▶ [WHAT THE TASK REQUIRES]:
Repeat the whole listing exactly, leaving nothing out.

▶ [DATA EXCERPT]:
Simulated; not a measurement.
{"series": "Loss of OSiMe3 from MH(OSiMe3) as a radical, in the gas", "what_changes": "the central atom, M", "about": "These values are gathered from the members' own records, and the series may have further members that aren't given here. A pair of members is compared in the methods that have both. The methods disagree on it if two put it in opposite orders, each by more than any stated margin, and it's otherwise too close to tell if one is within that margin. Signs are counted likewise. A percentage is null where the mean size is within the margin. Agreement between methods doesn't show that they're right.", "quantities": [{"quantity": "the reaction's enthalpy at 298 K, in kJ/mol", "methods_and_checks": ["Single points, in Gaussian bases, on PBE0-D3(BJ) structures, with shared vibrational and spin–orbit terms. CCSD(T) is in a triple-zeta basis, with MP2's correction to quadruple zeta. A member may never have been made. The check that follows covers only the members that are marked as within it. On 36 measured main-group bond enthalpies (nearly all to H, halogens or alkyls, and none of them to Ga or In), ωB97M-V is off by a mean of 10 kJ/mol (3.1%), and passes the marks that were set beforehand."], "members": [{"member": "ZnH(OSiMe3)", "note": "ωB97M-V's reaction energy is 28 kJ/mol below CCSD(T)'s 486 (both electronic), so the main value is unsure.", "ωB97M-V": 445.9, "PBE0-D3(BJ)": 427.1, "r²SCAN-D4": 428.6, "ωB97M(2)": 458.1, "CCSD(T)": 474.0}, {"member": "SeH(OSiMe3)", "ωB97M-V": 258.7, "PBE0-D3(BJ)": 254.3, "r²SCAN-D4": 245.4, "ωB97M(2)": 270.1, "CCSD(T)": 265.4}, {"member": "TeH(OSiMe3)", "note": "TeH has a degenerate ground state, whose spin–orbit lowering (about 22 kJ/mol to first order) is treated only roughly, and may be missed in part or wholly. Every method shares that error.", "ωB97M-V": 254.2, "PBE0-D3(BJ)": 248.8, "r²SCAN-D4": 240.4, "ωB97M(2)": 265.9, "CCSD(T)": 264.0}], "agreement": {"margin": 4.0, "all methods": {"on_each_member's_sign": {"agree": 3, "disagree": 0}, "on_each_pair's_order": {"agree": 2, "disagree": 0, "too_close_to_tell": 1}}, "PBE0-D3(BJ) against ωB97M-V": {"on_each_member's_sign": {"agree": 3, "disagree": 0}, "on_each_pair's_order": {"agree": 3, "disagree": 0}, "mean_difference": -9.53, "mean_absolute_difference_as_percent_of_the_mean_size": 3.0, "mean_absolute_difference_in_changes_between_members_as_percent_of_their_mean_size": 7.5}, "r²SCAN-D4 against ωB97M-V": {"on_each_member's_sign": {"agree": 3, "disagree": 0}, "on_each_pair's_order": {"agree": 3, "disagree": 0}, "mean_difference": -14.8, "mean_absolute_difference_as_percent_of_the_mean_size": 4.6, "mean_absolute_difference_in_changes_between_members_as_percent_of_their_mean_size": 2.1}, "ωB97M(2) against ωB97M-V": {"on_each_member's_sign": {"agree": 3, "disagree": 0}, "on_each_pair's_order": {"agree": 3, "disagree": 0}, "mean_difference": 11.8, "mean_absolute_difference_as_percent_of_the_mean_size": 3.7, "mean_absolute_difference_in_changes_between_members_as_percent_of_their_mean_size": 0.4}, "CCSD(T) against ωB97M-V": {"on_each_member's_sign": {"agree": 3, "disagree": 0}, "on_each_pair's_order": {"agree": 2, "disagree": 0, "too_close_to_tell": 1}, "mean_difference": 14.9, "mean_absolute_difference_as_percent_of_the_mean_size": 4.7, "mean_absolute_difference_in_changes_between_members_as_percent_of_their_mean_size": 11.2}}}, {"quantity": "the length of the bond that breaks, in Å", "methods_and_checks": ["Relaxed in PBE0-D3(BJ), in the DFT code. On 33 measured gas-phase bond lengths, PBE0-D3(BJ) is off by a mean of 0.009 Å (0.5%), and passes the marks that were set beforehand."], "members": [{"member": "ZnH(OSiMe3)", "PBE0-D3(BJ)": 1.748}, {"member": "SeH(OSiMe3)", "PBE0-D3(BJ)": 1.792}, {"member": "TeH(OSiMe3)", "PBE0-D3(BJ)": 1.95}]}]}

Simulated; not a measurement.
{"formula": "Mn2GeS4", "space_group": "Pnma", "property": "altermagnetism and spin splitting", "method": {"name": "r²SCAN", "program": "dft", "known_error": "Its classing of a given order agreed with a second analysis for all 137 antiferromagnets in our tests, and r²SCAN overstated the largest splitting by 40% in the one metal that we set against photoemission (Yang et al., arXiv:2405.12575)."}, "notes": ["In the calculated order, spins are parallel out to 3.92 Å, and opposed in all of the Mn1–Mn2 pairs at 4.55 Å and in all at 4.60 Å. An element's sites are numbered as they come in the structure. The real crystal's pattern can be another.", "A mean splitting is over a k-mesh with points where symmetry allows no splitting, which in our tests made it typically 5% too low, and can hide most of a small one.", "The search can miss an order that alternates from cell to cell, which would be no altermagnet. In our tests on 166 altermagnets that such a search had put below all other sorts of order, a missed one cut that lead by over 25% in a quarter of them, and lay below the altermagnet in two.", "The remaining notes are on the crystal's structure and ground state.", "r²SCAN can choose the wrong magnetic order, or give one to a crystal that really has none."], "caution": "The crystal's structure or ground state is in some doubt; see the notes after the results.", "values": {"is_altermagnet": true, "largest_spin_moment_within_a_sphere_μB": 4.34, "wave_type": "d", "mean_splitting_in_the_top_1_eV_of_filled_states_eV": 0.021, "mean_splitting_in_the_bottom_1_eV_of_empty_states_eV": 0.02, "largest_splitting_in_those_filled_states_eV": 0.167, "is_clearly_below_other_sorts_of_order": true, "best_other_order_less_best_altermagnet_meV_per_magnetic_atom": 6.5}, "measured": ["Measured: ordered moment 4.7 μB (orthorhombic, for Mn, 4.2 K)."], "structure": {"cell": {"a": 12.717, "b": 7.403, "c": 6.021}, "sites": [["Mn", "4a", 0, 0, 0], ["Mn", "4c", 0.2713, 0.25, -0.0067], ["Ge", "4c", 0.0895, 0.25, 0.4146], ["S", "4c", 0.0927, 0.25, 0.7789], ["S", "4c", 0.4298, 0.25, 0.2426], ["S", "8d", 0.1677, 0.0157, 0.2495]], "relaxed_in": "r²SCAN", "starting_structure": "a measured one from the Crystallography Open Database"}, "ground_state": {"method": "r²SCAN", "program": "dft", "energy_above_hull_meV_per_atom": 0, "magnetic_order": "antiferromagnetic"}, "notes_on_the_results": {"notes": ["It is an altermagnet, of d-wave type. No translation or inversion takes one spin's atoms to the other's, but a twofold screw rotation does. So the two spins' bands are split, with a sign that changes across two surfaces through Γ. Of the orders that were searched, the best that isn't an altermagnet lies 6.5 meV per Mn higher. That compares the best order of each sort on the structure and k-points of the search's rougher runs, and so leaves out what each gains by relaxing.", "The splittings leave out spin–orbit coupling, and are between each band and the same band of the other spin at its k-point. The largest splitting found in the top 1 eV of the filled states is 0.17 eV, between −1.04 and −0.87 eV from the valence top, at a point near k = (0.17, 0.5, 0.33). Bands are paired in order of energy, which understates a splitting where they cross. Here k is in the reciprocal axes of the conventional cell.", "The remaining notes are on the crystal's structure and ground state.", "The crystal's relaxation moved far from the starting structure.", "An atom of Mn has a shortest bond of 2.51 Å, against 2.28 in the starting structure. So it may have ended in a higher spin state than the real crystal's, and then the structure, moments and gap aren't the real one's.", "Without a U, the gap in r²SCAN of a compound with moments on an open d shell can be several times too narrow."]}}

▶ [SOLVED EXERCISE]:
Simulated; not a measurement.
{"series": "Loss of OSiMe3 from MH(OSiMe3) as a radical, in the gas", "what_changes": "the central atom, M", "about": "These values are gathered from the members' own records, and the series may have further members that aren't given here. A pair of members is compared in the methods that have both. The methods disagree on it if two put it in opposite orders, each by more than any stated margin, and it's otherwise too close to tell if one is within that margin. Signs are counted likewise. A percentage is null where the mean size is within the margin. Agreement between methods doesn't show that they're right.", "quantities": [{"quantity": "the reaction's enthalpy at 298 K, in kJ/mol", "methods_and_checks": ["Single points, in Gaussian bases, on PBE0-D3(BJ) structures, with shared vibrational and spin–orbit terms. CCSD(T) is in a triple-zeta basis, with MP2's correction to quadruple zeta. A member may never have been made. The check that follows covers only the members that are marked as within it. On 36 measured main-group bond enthalpies (nearly all to H, halogens or alkyls, and none of them to Ga or In), ωB97M-V is off by a mean of 10 kJ/mol (3.1%), and passes the marks that were set beforehand."], "members": [{"member": "ZnH(OSiMe3)", "note": "ωB97M-V's reaction energy is 28 kJ/mol below CCSD(T)'s 486 (both electronic), so the main value is unsure.", "ωB97M-V": 445.9, "PBE0-D3(BJ)": 427.1, "r²SCAN-D4": 428.6, "ωB97M(2)": 458.1, "CCSD(T)": 474.0}, {"member": "SeH(OSiMe3)", "ωB97M-V": 258.7, "PBE0-D3(BJ)": 254.3, "r²SCAN-D4": 245.4, "ωB97M(2)": 270.1, "CCSD(T)": 265.4}, {"member": "TeH(OSiMe3)", "note": "TeH has a degenerate ground state, whose spin–orbit lowering (about 22 kJ/mol to first order) is treated only roughly, and may be missed in part or wholly. Every method shares that error.", "ωB97M-V": 254.2, "PBE0-D3(BJ)": 248.8, "r²SCAN-D4": 240.4, "ωB97M(2)": 265.9, "CCSD(T)": 264.0}], "agreement": {"margin": 4.0, "all methods": {"on_each_member's_sign": {"agree": 3, "disagree": 0}, "on_each_pair's_order": {"agree": 2, "disagree": 0, "too_close_to_tell": 1}}, "PBE0-D3(BJ) against ωB97M-V": {"on_each_member's_sign": {"agree": 3, "disagree": 0}, "on_each_pair's_order": {"agree": 3, "disagree": 0}, "mean_difference": -9.53, "mean_absolute_difference_as_percent_of_the_mean_size": 3.0, "mean_absolute_difference_in_changes_between_members_as_percent_of_their_mean_size": 7.5}, "r²SCAN-D4 against ωB97M-V": {"on_each_member's_sign": {"agree": 3, "disagree": 0}, "on_each_pair's_order": {"agree": 3, "disagree": 0}, "mean_difference": -14.8, "mean_absolute_difference_as_percent_of_the_mean_size": 4.6, "mean_absolute_difference_in_changes_between_members_as_percent_of_their_mean_size": 2.1}, "ωB97M(2) against ωB97M-V": {"on_each_member's_sign": {"agree": 3, "disagree": 0}, "on_each_pair's_order": {"agree": 3, "disagree": 0}, "mean_difference": 11.8, "mean_absolute_difference_as_percent_of_the_mean_size": 3.7, "mean_absolute_difference_in_changes_between_members_as_percent_of_their_mean_size": 0.4}, "CCSD(T) against ωB97M-V": {"on_each_member's_sign": {"agree": 3, "disagree": 0}, "on_each_pair's_order": {"agree": 2, "disagree": 0, "too_close_to_tell": 1}, "mean_difference": 14.9, "mean_absolute_difference_as_percent_of_the_mean_size": 4.7, "mean_absolute_difference_in_changes_between_members_as_percent_of_their_mean_size": 11.2}}}, {"quantity": "the length of the bond that breaks, in Å", "methods_and_checks": ["Relaxed in PBE0-D3(BJ), in the DFT code. On 33 measured gas-phase bond lengths, PBE0-D3(BJ) is off by a mean of 0.009 Å (0.5%), and passes the marks that were set beforehand."], "members": [{"member": "ZnH(OSiMe3)", "PBE0-D3(BJ)": 1.748}, {"member": "SeH(OSiMe3)", "PBE0-D3(BJ)": 1.792}, {"member": "TeH(OSiMe3)", "PBE0-D3(BJ)": 1.95}]}]}

Simulated; not a measurement.
{"formula": "Mn2GeS4", "space_group": "Pnma", "property": "altermagnetism and spin splitting", "method": {"name": "r²SCAN", "program": "dft", "known_error": "Its classing of a given order agreed with a second analysis for all 137 antiferromagnets in our tests, and r²SCAN overstated the largest splitting by 40% in the one metal that we set against photoemission (Yang et al., arXiv:2405.12575)."}, "notes": ["In the calculated order, spins are parallel out to 3.92 Å, and opposed in all of the Mn1–Mn2 pairs at 4.55 Å and in all at 4.60 Å. An element's sites are numbered as they come in the structure. The real crystal's pattern can be another.", "A mean splitting is over a k-mesh with points where symmetry allows no splitting, which in our tests made it typically 5% too low, and can hide most of a small one.", "The search can miss an order that alternates from cell to cell, which would be no altermagnet. In our tests on 166 altermagnets that such a search had put below all other sorts of order, a missed one cut that lead by over 25% in a quarter of them, and lay below the altermagnet in two.", "The remaining notes are on the crystal's structure and ground state.", "r²SCAN can choose the wrong magnetic order, or give one to a crystal that really has none."], "caution": "The crystal's structure or ground state is in some doubt; see the notes after the results.", "values": {"is_altermagnet": true, "largest_spin_moment_within_a_sphere_μB": 4.34, "wave_type": "d", "mean_splitting_in_the_top_1_eV_of_filled_states_eV": 0.021, "mean_splitting_in_the_bottom_1_eV_of_empty_states_eV": 0.02, "largest_splitting_in_those_filled_states_eV": 0.167, "is_clearly_below_other_sorts_of_order": true, "best_other_order_less_best_altermagnet_meV_per_magnetic_atom": 6.5}, "measured": ["Measured: ordered moment 4.7 μB (orthorhombic, for Mn, 4.2 K)."], "structure": {"cell": {"a": 12.717, "b": 7.403, "c": 6.021}, "sites": [["Mn", "4a", 0, 0, 0], ["Mn", "4c", 0.2713, 0.25, -0.0067], ["Ge", "4c", 0.0895, 0.25, 0.4146], ["S", "4c", 0.0927, 0.25, 0.7789], ["S", "4c", 0.4298, 0.25, 0.2426], ["S", "8d", 0.1677, 0.0157, 0.2495]], "relaxed_in": "r²SCAN", "starting_structure": "a measured one from the Crystallography Open Database"}, "ground_state": {"method": "r²SCAN", "program": "dft", "energy_above_hull_meV_per_atom": 0, "magnetic_order": "antiferromagnetic"}, "notes_on_the_results": {"notes": ["It is an altermagnet, of d-wave type. No translation or inversion takes one spin's atoms to the other's, but a twofold screw rotation does. So the two spins' bands are split, with a sign that changes across two surfaces through Γ. Of the orders that were searched, the best that isn't an altermagnet lies 6.5 meV per Mn higher. That compares the best order of each sort on the structure and k-points of the search's rougher runs, and so leaves out what each gains by relaxing.", "The splittings leave out spin–orbit coupling, and are between each band and the same band of the other spin at its k-point. The largest splitting found in the top 1 eV of the filled states is 0.17 eV, between −1.04 and −0.87 eV from the valence top, at a point near k = (0.17, 0.5, 0.33). Bands are paired in order of energy, which understates a splitting where they cross. Here k is in the reciprocal axes of the conventional cell.", "The remaining notes are on the crystal's structure and ground state.", "The crystal's relaxation moved far from the starting structure.", "An atom of Mn has a shortest bond of 2.51 Å, against 2.28 in the starting structure. So it may have ended in a higher spin state than the real crystal's, and then the structure, moments and gap aren't the real one's.", "Without a U, the gap in r²SCAN of a compound with moments on an open d shell can be several times too narrow."]}}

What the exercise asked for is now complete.